Saudi Arabia’s Shiites Caught in the Crossfire Between Riyadh and Tehran

Saudi Arabia’s Shiites Caught in the Crossfire Between Riyadh and Tehran
Saudi Shiites pray, Qatif, Saudi Arabia, March 26, 2008 (AP photo/STR).

On Jan. 1, 2016, Saudi Arabia executed Nimr al-Nimr, a prominent Shiite cleric, stoking outrage in the region and beyond. His death, and the backlash that followed, highlighted long-simmering tensions both within Saudi Arabia and between Riyadh and Tehran. News of al-Nimr’s death triggered virulent protests in Iran, with demonstrators setting ablaze the Saudi Embassy in Tehran; Saudi Arabia subsequently severed diplomatic relations with Iran. The response illustrated how Saudi Arabia’s troubled relationship with its Shiite minority could rapidly inflame intercommunal and international relations in the Persian Gulf.

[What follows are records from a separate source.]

Relaxed crystal structures

CaFeIn3O4 (Pmmn), relaxed in r2SCAN:
{"group": "Pmmn", "origin": 2, "cell": {"a": 3.251, "b": 3.276, "c": 24.842}, "sites": [["Ca", "2a", 0.25, 0.25, 0.1651], ["Fe", "2a", 0.25, 0.25, 0.5228], ["In", "2a", 0.25, 0.25, 0.4114], ["In", "2a", 0.25, 0.25, 0.7124], ["In", "2a", 0.25, 0.25, 0.9479], ["O", "2a", 0.25, 0.25, 0.0403], ["O", "2a", 0.25, 0.25, 0.8646], ["O", "2b", 0.25, 0.75, 0.3392], ["O", "2b", 0.25, 0.75, 0.765]]}

CaIn2O4 (Cmcm), relaxed in r2SCAN:
{"group": "Cmcm", "cell": {"a": 3.202, "b": 10.572, "c": 10.459}, "sites": [["Ca", "4c", 0, 0.3883, 0.25], ["In", "8f", 0, 0.1341, 0.0725], ["O", "4c", 0, 0.0432, 0.25], ["O", "4b", 0, 0.5, 0], ["O", "8f", 0, 0.2273, 0.6125]]}

CaFeIn3O4 (Cm), relaxed in r2SCAN:
{"group": "Cm", "cell": {"a": 10.71, "b": 3.204, "c": 59.8, "beta": 90.46}, "sites": [["Ca", "2a", 0.388, 0, 0.0439], ["Ca", "2a", 0.6125, 0, 0.13], ["Ca", "2a", 0.3942, 0, 0.2168], ["Ca", "2a", 0.6203, 0, 0.3037], ["Ca", "2a", 0.402, 0, 0.3905], ["Ca", "2a", 0.6281, 0, 0.4774], ["Ca", "2a", 0.4099, 0, 0.5643], ["Ca", "2a", 0.6381, 0, 0.6522], ["O", "2a", 0.0432, 0, 0.0422], ["O", "2a", 0.9587, 0, 0.1294], ["O", "2a", 0.048, 0, 0.2163], ["O", "2a", 0.9664, 0, 0.3032], ["O", "2a", 0.0558, 0, 0.3901], ["O", "2a", 0.9742, 0, 0.477], ["O", "2a", 0.0634, 0, 0.5638], ["O", "2a", 0.9856, 0, 0.6495], ["In", "2a", 0.1402, 0, 0.0108], ["O", "2a", 0.7781, 0, 0.0175], ["O", "2a", 0.7705, 0, 0.0664], ["In", "2a", 0.1321, 0, 0.0734], ["O", "2a", 0.4964, 0, 0.0854], ["In", "2a", 0.8646, 0, 0.0987], ["O", "2a", 0.2266, 0, 0.1056], ["O", "2a", 0.2315, 0, 0.1534], ["In", "2a", 0.8696, 0, 0.1605], ["O", "2a", 0.5054, 0, 0.1725], ["In", "2a", 0.1392, 0, 0.1856], ["O", "2a", 0.7774, 0, 0.1926], ["O", "2a", 0.7775, 0, 0.2403], ["In", "2a", 0.1399, 0, 0.2474], ["O", "2a", 0.5053, 0, 0.2594], ["In", "2a", 0.8726, 0, 0.2725], ["O", "2a", 0.2349, 0, 0.2795], ["O", "2a", 0.239, 0, 0.3272], ["In", "2a", 0.8772, 0, 0.3343], ["O", "2a", 0.5127, 0, 0.3464], ["In", "2a", 0.1468, 0, 0.3594], ["O", "2a", 0.785, 0, 0.3664], ["O", "2a", 0.7855, 0, 0.4141], ["In", "2a", 0.1479, 0, 0.4212], ["O", "2a", 0.5135, 0, 0.4333], ["In", "2a", 0.8806, 0, 0.4463], ["O", "2a", 0.2429, 0, 0.4533], ["O", "2a", 0.2468, 0, 0.501], ["In", "2a", 0.885, 0, 0.5081], ["O", "2a", 0.5204, 0, 0.5202], ["In", "2a", 0.1545, 0, 0.5332], ["O", "2a", 0.7929, 0, 0.5402], ["O", "2a", 0.7907, 0, 0.5881], ["In", "2a", 0.1539, 0, 0.5951], ["O", "2a", 0.5188, 0, 0.6062], ["In", "2a", 0.8876, 0, 0.6196], ["O", "2a", 0.2504, 0, 0.6278], ["O", "2a", 0.2661, 0, 0.6787], ["In", "2a", 0.9033, 0, 0.681], ["O", "2a", 0.5363, 0, 0.6898], ["In", "2a", 0.1528, 0, 0.7108], ["In", "2a", 0.8911, 0, 0.7365], ["In", "2a", 0.0841, 0, 0.7801], ["In", "2a", 0.3476, 0, 0.7802], ["Fe", "2a", 0.2175, 0, 0.8211], ["Fe", "2a", 0.5511, 0, 0.8192], ["Fe", "2a", 0.8824, 0, 0.8187], ["Fe", "2a", 0.0505, 0, 0.8527], ["Fe", "2a", 0.3845, 0, 0.8525], ["Fe", "2a", 0.7158, 0, 0.855], ["Fe", "2a", 0.5525, 0, 0.8883], ["Fe", "2a", 0.896, 0, 0.8835], ["In", "2a", 0.2349, 0, 0.9022], ["In", "2a", 0.9758, 0, 0.9288], ["In", "2a", 0.7, 0, 0.9509], ["In", "2a", 0.904, 0, 0.9856]]}

CaFeIn3O4 (C2/m), relaxed in r2SCAN:
{"group": "C2/m", "cell": {"a": 10.702, "b": 3.199, "c": 60.375, "beta": 88.45}, "sites": [["Fe", "2a", 0, 0, 0], ["In", "4i", 0.2706, 0, 0.0235], ["O", "4i", 0.6463, 0, 0.0109], ["O", "4i", 0.9106, 0, 0.0288], ["O", "4i", 0.1755, 0, 0.0541], ["Ca", "4i", 0.5222, 0, 0.0536], ["O", "4i", 0.9024, 0, 0.0771], ["In", "4i", 0.2632, 0, 0.0846], ["O", "4i", 0.6272, 0, 0.0968], ["In", "4i", 0.9916, 0, 0.1093], ["O", "4i", 0.3527, 0, 0.1162], ["Ca", "4i", 0.7323, 0, 0.1402], ["O", "4i", 0.0784, 0, 0.1399], ["O", "4i", 0.3457, 0, 0.1636], ["In", "4i", 0.9827, 0, 0.1706], ["O", "4i", 0.6154, 0, 0.1829], ["In", "4i", 0.2472, 0, 0.1955], ["O", "4i", 0.8842, 0, 0.2025], ["O", "4i", 0.1508, 0, 0.2261], ["Ca", "4i", 0.4967, 0, 0.2262], ["O", "4i", 0.877, 0, 0.2499], ["In", "4i", 0.2375, 0, 0.2567], ["O", "4i", 0.6022, 0, 0.2694], ["In", "4i", 0.9651, 0, 0.2819], ["O", "4i", 0.3251, 0, 0.2887], ["Ca", "4i", 0.7043, 0, 0.3114], ["O", "4i", 0.0485, 0, 0.3126], ["In", "4i", 0.9457, 0, 0.344], ["O", "4i", 0.3088, 0, 0.3372], ["In", "4i", 0.1773, 0, 0.369], ["In", "4i", 0.3774, 0, 0.403], ["In", "4i", 0.0977, 0, 0.4255], ["In", "4i", 0.8316, 0, 0.451], ["Fe", "4i", 0.1687, 0, 0.4711], ["Fe", "4i", 0.5128, 0, 0.4654], ["Fe", "2c", 0, 0, 0.5], ["Fe", "4i", 0.3376, 0, 0.4974]]}

CaFeIn3O4 (R-3m), relaxed in r2SCAN:
{"group": "R-3m", "cell": {"a": 6.976, "c": 22.178}, "sites": [["Ca", "6c", 0, 0, 0.2336], ["Fe", "3a", 0, 0, 0], ["Fe", "3b", 0, 0, 0.5], ["In", "18h", 0.1552, 0.8448, 0.6116], ["O", "6c", 0, 0, 0.3358], ["O", "18h", 0.1397, 0.8603, 0.4448]]}

CaFeIn3O4 (R3m), relaxed in r2SCAN:
{"group": "R3m", "cell": {"a": 6.893, "c": 23.909}, "sites": [["Ca", "3a", 0, 0, 0], ["Ca", "3a", 0, 0, 0.2548], ["Fe", "3a", 0, 0, 0.502], ["Fe", "3a", 0, 0, 0.7523], ["In", "9b", 0.1597, 0.8403, 0.1146], ["In", "9b", 0.1767, 0.8233, 0.5539], ["O", "3a", 0, 0, 0.157], ["O", "3a", 0, 0, 0.8325], ["O", "9b", 0.1457, 0.8543, 0.9362], ["O", "9b", 0.1628, 0.8372, 0.7351]]}

CaFeIn3O4 (Cm), relaxed in r2SCAN:
{"group": "Cm", "cell": {"a": 10.728, "b": 3.209, "c": 59.153, "beta": 90.26}, "sites": [["Ca", "2a", 0.388, 0, 0.0439], ["Ca", "2a", 0.6108, 0, 0.1307], ["Ca", "2a", 0.3912, 0, 0.2183], ["Ca", "2a", 0.6152, 0, 0.306], ["Ca", "2a", 0.3956, 0, 0.3937], ["Ca", "2a", 0.6196, 0, 0.4814], ["Ca", "2a", 0.4001, 0, 0.569], ["Ca", "2a", 0.6256, 0, 0.6575], ["O", "2a", 0.0442, 0, 0.0412], ["O", "2a", 0.957, 0, 0.1299], ["O", "2a", 0.0447, 0, 0.2177], ["O", "2a", 0.9616, 0, 0.3055], ["O", "2a", 0.0492, 0, 0.3933], ["O", "2a", 0.9661, 0, 0.4811], ["O", "2a", 0.0534, 0, 0.5687], ["O", "2a", 0.9734, 0, 0.6555], ["In", "2a", 0.1433, 0, 0.0103], ["O", "2a", 0.7797, 0, 0.0191], ["O", "2a", 0.7686, 0, 0.0668], ["In", "2a", 0.1308, 0, 0.0733], ["O", "2a", 0.4944, 0, 0.085], ["In", "2a", 0.8623, 0, 0.0991], ["O", "2a", 0.2243, 0, 0.106], ["O", "2a", 0.2299, 0, 0.1543], ["In", "2a", 0.8677, 0, 0.1614], ["O", "2a", 0.5035, 0, 0.1734], ["In", "2a", 0.1369, 0, 0.1868], ["O", "2a", 0.7749, 0, 0.1938], ["O", "2a", 0.7736, 0, 0.242], ["In", "2a", 0.1361, 0, 0.2492], ["O", "2a", 0.5012, 0, 0.2613], ["In", "2a", 0.8682, 0, 0.2745], ["O", "2a", 0.2305, 0, 0.2816], ["O", "2a", 0.2336, 0, 0.3298], ["In", "2a", 0.8716, 0, 0.3369], ["O", "2a", 0.5069, 0, 0.3492], ["In", "2a", 0.1408, 0, 0.3622], ["O", "2a", 0.7787, 0, 0.3693], ["O", "2a", 0.7785, 0, 0.4175], ["In", "2a", 0.1409, 0, 0.4246], ["O", "2a", 0.5064, 0, 0.437], ["In", "2a", 0.873, 0, 0.45], ["O", "2a", 0.2354, 0, 0.4571], ["O", "2a", 0.2379, 0, 0.5053], ["In", "2a", 0.8759, 0, 0.5124], ["O", "2a", 0.5109, 0, 0.5247], ["In", "2a", 0.145, 0, 0.5377], ["O", "2a", 0.7831, 0, 0.5448], ["O", "2a", 0.781, 0, 0.5931], ["In", "2a", 0.144, 0, 0.6002], ["O", "2a", 0.5092, 0, 0.6118], ["In", "2a", 0.877, 0, 0.6251], ["O", "2a", 0.2395, 0, 0.6332], ["O", "2a", 0.2534, 0, 0.6841], ["In", "2a", 0.8901, 0, 0.6873], ["O", "2a", 0.5246, 0, 0.6962], ["In", "2a", 0.141, 0, 0.7159], ["In", "2a", 0.8578, 0, 0.7453], ["In", "2a", 0.5901, 0, 0.7652], ["In", "2a", 0.3231, 0, 0.7953], ["In", "2a", 0.5867, 0, 0.8177], ["In", "2a", 0.0227, 0, 0.8622], ["In", "2a", 0.7602, 0, 0.86], ["Fe", "2a", 0.8866, 0, 0.9027], ["Fe", "2a", 0.5524, 0, 0.9011], ["Fe", "2a", 0.2213, 0, 0.8993], ["Fe", "2a", 0.055, 0, 0.9348], ["Fe", "2a", 0.7208, 0, 0.9336], ["Fe", "2a", 0.3894, 0, 0.9367], ["Fe", "2a", 0.5557, 0, 0.9722], ["Fe", "2a", 0.2098, 0, 0.9647], ["In", "2a", 0.872, 0, 0.9843]]}

CaFeIn3O4 (Cm), relaxed in r2SCAN:
{"group": "Cm", "cell": {"a": 10.497, "b": 3.183, "c": 60.701, "beta": 90.15}, "sites": [["Ca", "2a", 0.388, 0, 0.0439], ["Ca", "2a", 0.6129, 0, 0.1296], ["Ca", "2a", 0.3892, 0, 0.2162], ["Ca", "2a", 0.6155, 0, 0.3027], ["Ca", "2a", 0.3919, 0, 0.3893], ["Ca", "2a", 0.6182, 0, 0.476], ["Ca", "2a", 0.3947, 0, 0.5626], ["Ca", "2a", 0.6228, 0, 0.6502], ["O", "2a", 0.0463, 0, 0.0416], ["O", "2a", 0.9566, 0, 0.1289], ["O", "2a", 0.0454, 0, 0.2156], ["O", "2a", 0.9593, 0, 0.3023], ["O", "2a", 0.048, 0, 0.389], ["O", "2a", 0.9621, 0, 0.4756], ["O", "2a", 0.0505, 0, 0.5622], ["O", "2a", 0.9681, 0, 0.6478], ["In", "2a", 0.1381, 0, 0.0103], ["O", "2a", 0.7819, 0, 0.0191], ["O", "2a", 0.7714, 0, 0.0665], ["In", "2a", 0.1319, 0, 0.0729], ["O", "2a", 0.4959, 0, 0.0848], ["In", "2a", 0.8641, 0, 0.0985], ["O", "2a", 0.2244, 0, 0.1052], ["O", "2a", 0.2288, 0, 0.153], ["In", "2a", 0.8681, 0, 0.1599], ["O", "2a", 0.5034, 0, 0.1719], ["In", "2a", 0.1363, 0, 0.1851], ["O", "2a", 0.7758, 0, 0.1919], ["O", "2a", 0.7742, 0, 0.2396], ["In", "2a", 0.1351, 0, 0.2465], ["O", "2a", 0.5004, 0, 0.2586], ["In", "2a", 0.8677, 0, 0.2717], ["O", "2a", 0.2284, 0, 0.2786], ["O", "2a", 0.231, 0, 0.3263], ["In", "2a", 0.8704, 0, 0.3332], ["O", "2a", 0.5053, 0, 0.3454], ["In", "2a", 0.1386, 0, 0.3584], ["O", "2a", 0.7781, 0, 0.3652], ["O", "2a", 0.7772, 0, 0.4129], ["In", "2a", 0.1381, 0, 0.4198], ["O", "2a", 0.5036, 0, 0.432], ["In", "2a", 0.8706, 0, 0.445], ["O", "2a", 0.2314, 0, 0.4519], ["O", "2a", 0.2337, 0, 0.4996], ["In", "2a", 0.873, 0, 0.5064], ["O", "2a", 0.5078, 0, 0.5187], ["In", "2a", 0.1412, 0, 0.5316], ["O", "2a", 0.7808, 0, 0.5385], ["O", "2a", 0.7779, 0, 0.5863], ["In", "2a", 0.1394, 0, 0.5932], ["O", "2a", 0.5043, 0, 0.6045], ["In", "2a", 0.8727, 0, 0.6179], ["O", "2a", 0.2338, 0, 0.6257], ["O", "2a", 0.2454, 0, 0.676], ["In", "2a", 0.8846, 0, 0.6789], ["O", "2a", 0.5161, 0, 0.6885], ["In", "2a", 0.1367, 0, 0.7083], ["In", "2a", 0.8647, 0, 0.738], ["In", "2a", 0.5987, 0, 0.7622], ["In", "2a", 0.3333, 0, 0.7891], ["In", "2a", 0.5921, 0, 0.8147], ["In", "2a", 0.843, 0, 0.8413], ["In", "2a", 0.1071, 0, 0.8618], ["Fe", "2a", 0.4027, 0, 0.8801], ["Fe", "2a", 0.7295, 0, 0.8924], ["Fe", "2a", 0.0278, 0, 0.9052], ["Fe", "2a", 0.3372, 0, 0.9188], ["Fe", "2a", 0.6445, 0, 0.9317], ["Fe", "2a", 0.9569, 0, 0.9446], ["Fe", "2a", 0.2483, 0, 0.9582], ["Fe", "2a", 0.5796, 0, 0.9715], ["In", "2a", 0.8779, 0, 0.987]]}

CaFeIn3O4 (C2/m), relaxed in r2SCAN:
{"group": "C2/m", "cell": {"a": 52.211, "b": 3.184, "c": 6.246, "beta": 92.31}, "sites": [["Ca", "4i", 0.1369, 0, 0.29], ["Ca", "4i", 0.3071, 0, 0.4444], ["Fe", "4i", 0.0005, 0, 0.2192], ["Fe", "4i", 0.4754, 0, 0.9959], ["In", "4i", 0.0684, 0, 0.0271], ["In", "4i", 0.1385, 0, 0.7881], ["In", "4i", 0.2476, 0, 0.2528], ["In", "4i", 0.3131, 0, 0.9454], ["In", "4i", 0.4169, 0, 0.4646], ["In", "4i", 0.4705, 0, 0.4853], ["O", "4i", 0.0941, 0, 0.3105], ["O", "4i", 0.0974, 0, 0.7663], ["O", "4i", 0.1821, 0, 0.8176], ["O", "4i", 0.1838, 0, 0.2881], ["O", "4i", 0.2299, 0, 0.5825], ["O", "4i", 0.2713, 0, 0.9279], ["O", "4i", 0.3566, 0, 0.9725], ["O", "4i", 0.3573, 0, 0.445]]}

Historically, Saudi Arabia’s Shiite communities were concentrated in what is today the country’s Eastern Province, and extended north and south to communities in modern-day Kuwait and Bahrain. Those transnational links, together with the intense connections of settlement and exchange that for centuries tied together the Arabian and Persian shorelines of the Gulf, have left behind a legacy vulnerable to geopolitical contestation.

During the 20th century, as Saudi Arabia and Iran grew into powerful, centralized nation-states, they competed directly for regional influence, particularly after Iran’s Islamic Revolution in 1979. As political leaders in both Riyadh and Tehran began to use religion as an instrument of power in their rivalry, Saudi Shiite communities were caught up in the struggle between the two would-be hegemons, with Nimr’s execution just the most recent of what have been recurrent spikes in tension. Shiites’ social position in Saudi Arabia has thus fluctuated considerably over time with the changing interplay between domestic and regional conditions in Saudi Arabia and the Gulf.